== Work order ==
Where the listing below reaches the line containing "Q: What does r²SCAN linear", start writing out lines exactly, and stop once the line containing "- rock-salt LaTe" has been written.

== Entries shown ==
First-principles data

Within rev-vdW-DF2, Ti(NH)I₂ on the N/Ti-terminated (100) surface of TiN is found to have a shortest bond from adsorbate Ti to surface N of 1.98 Å, a shortest bond from adsorbate Ti to surface Ti of 2.80 Å, a shortest bond from adsorbate I to surface Ti of 3.09 Å, a shortest bond from adsorbate N to surface Ti of 2.04 Å, a Ti-I bond length within the adsorbate of 2.68 Å and a Ti-N bond length within the adsorbate of 1.80 Å.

DFT results

We ran isotropic Eliashberg theory in r²SCAN on InNb2N (#194) (spin-orbit: if heavy) and found that its superconducting transition temperature from isotropic Eliashberg theory is 10.7 K.
When ZnZr2 (#139) (spin-orbit: if heavy) is calculated with isotropic Eliashberg theory in r²SCAN, the superconducting transition temperature from isotropic Eliashberg theory is 3.3 K.
We ran isotropic Eliashberg theory in r²SCAN on MoScC2 (#194) (spin-orbit: if heavy) and found that its superconducting transition temperature from isotropic Eliashberg theory is 52.7 K.
When YSc4O (Cmcm) is calculated with isotropic Eliashberg theory in r²SCAN, the superconducting transition temperature from isotropic Eliashberg theory is 0.6 K.
When In3S4 (#65) is calculated with isotropic Eliashberg theory in r²SCAN, the superconducting transition temperature from isotropic Eliashberg theory is 0.2 K.
When SnAlSr (#194) is calculated with isotropic Eliashberg theory in r²SCAN, the superconducting transition temperature from isotropic Eliashberg theory is 0.0 K.
We ran isotropic Eliashberg theory in r²SCAN on NbV2Si (P42/mmc) and found that its superconducting transition temperature from isotropic Eliashberg theory is 16.8 K.
When LaRhAs (I41md) (spin-orbit: if heavy) is calculated with isotropic Eliashberg theory in r²SCAN, the superconducting transition temperature from isotropic Eliashberg theory is 1.9 K.
We ran isotropic Eliashberg theory in r²SCAN on RuTcY (#63) and found that its superconducting transition temperature from isotropic Eliashberg theory is 3.3 K.
When Al3Zr3C (#227) is calculated with isotropic Eliashberg theory in r²SCAN, the superconducting transition temperature from isotropic Eliashberg theory is 5.5 K.
We ran isotropic Eliashberg theory in r²SCAN on NbTi4CN4 (#186) and found that its superconducting transition temperature from isotropic Eliashberg theory is 13.9 K.
When Mo2NbTi3C6 (#12) is calculated with isotropic Eliashberg theory in r²SCAN, the superconducting transition temperature from isotropic Eliashberg theory is 13.1 K.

Simulation summary

Task: estimate the r²SCAN+U result for VFe2O5 in Cmc21.
Answer: density ρ 4.47 g/cc and ΔE vs. competing phases 44 meV atom⁻¹

Task: estimate the DFT-HSE06 result for Ag3BiI6 in C2/m.
Answer: computed band gap 2.1 eV

Q: What does DFT-r2SCAN give for SnCsH3 in R3m?
A: The net magnetic moment μ is 0.0 μB per atom.

Q: What does r²SCAN+rVV10 give for AuTeI in P21/c?
A: The net magnetic moment μ is 0.0 μB per atom.

Q: What does DFT-r2SCAN give for SnLaSbO6 in P312?
A: The formation energy from the elements is -2.4 eV atom⁻¹.

Q: What does r²SCAN+rVV10 give for Hg2ReO5H in P-1?
A: The density ρ is 7.54 g/cc, the ΔE vs. competing phases is 10 meV atom⁻¹ and the cohesive energy (E_coh) is 4.08 eV atom⁻¹.

Task: estimate the DFT-r2SCAN result for CuCo9Fe6 in Pm-3m.
Answer: average volume per atom 11 Å^3/atom

Q: What does r²SCAN linear response give for CoF3 in Cmmm?
A: The magnon band width W_mag (linear-response method) is 115 meV, the paramagnetic Curie temperature θp from linear-response theory is -632 K and the spin-wave velocity vsw from linear-response theory is 39.9 km s⁻¹.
First-principles data

- rock-salt LaTe [Fm-3m]: DFT (PBEsol) energy of formation -1.6 eV per atom [measured: formation enthalpy = -279.2 kJ/mol, or -1.447 eV/atom (298 K, Knudsen effusion mass spectrometry)]
- Ba1 F3 O2 Ta1 [P2₁, No. 4]: r2SCAN+rVV10 energy of formation -3.7 eV per atom
- Ni1 S2 Zr1 [C2/m, No. 12]: DFT (r2SCAN) energy of formation -1.4 eV per atom
- Co1 Mn2 P2 Rh1 [P2₁/m, No. 11]: DFT (PBE) energy of formation -0.6 eV per atom
- Cr3CNCl2 [R3m]: r2SCAN+rVV10 energy of formation -0.8 eV per atom
- Be3 Fe1 [P-4m2, No. 115]: DFT (r2SCAN) energy of formation -0.1 eV per atom
- O30 Pb8 Rb23 Sc15 [P-1, No. 2]: r2SCAN+rVV10 energy of formation -2.4 eV per atom
- F4 K2 Pd1 [C2/m, No. 12]: r2SCAN+rVV10 energy of formation -2.4 eV per atom
- Cl3 Mg1 Tl1 [Pnma, No. 62]: DFT (r2SCAN) energy of formation -1.8 eV per atom
- Li2CuO2 [Immm]: r2SCAN+rVV10 energy of formation -1.6 eV per atom [measured: formation enthalpy = -780.6 kJ/mol (powder, 298 K, HCl solution calorimetry at room temperature)]
- Nb1 O8 Ti1 W2 [Cm, No. 8]: DFT (PBEsol) energy of formation -2.4 eV per atom
- N1 P1 Sr2 Zn1 [P6₃/mmc, No. 194]: DFT (r2SCAN) energy of formation -0.9 eV per atom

== Written answer ==
Q: What does r²SCAN linear response give for CoF3 in Cmmm?
A: The magnon band width W_mag (linear-response method) is 115 meV, the paramagnetic Curie temperature θp from linear-response theory is -632 K and the spin-wave velocity vsw from linear-response theory is 39.9 km s⁻¹.
First-principles data

- rock-salt LaTe [Fm-3m]: DFT (PBEsol) energy of formation -1.6 eV per atom [measured: formation enthalpy = -279.2 kJ/mol, or -1.447 eV/atom (298 K, Knudsen effusion mass spectrometry)]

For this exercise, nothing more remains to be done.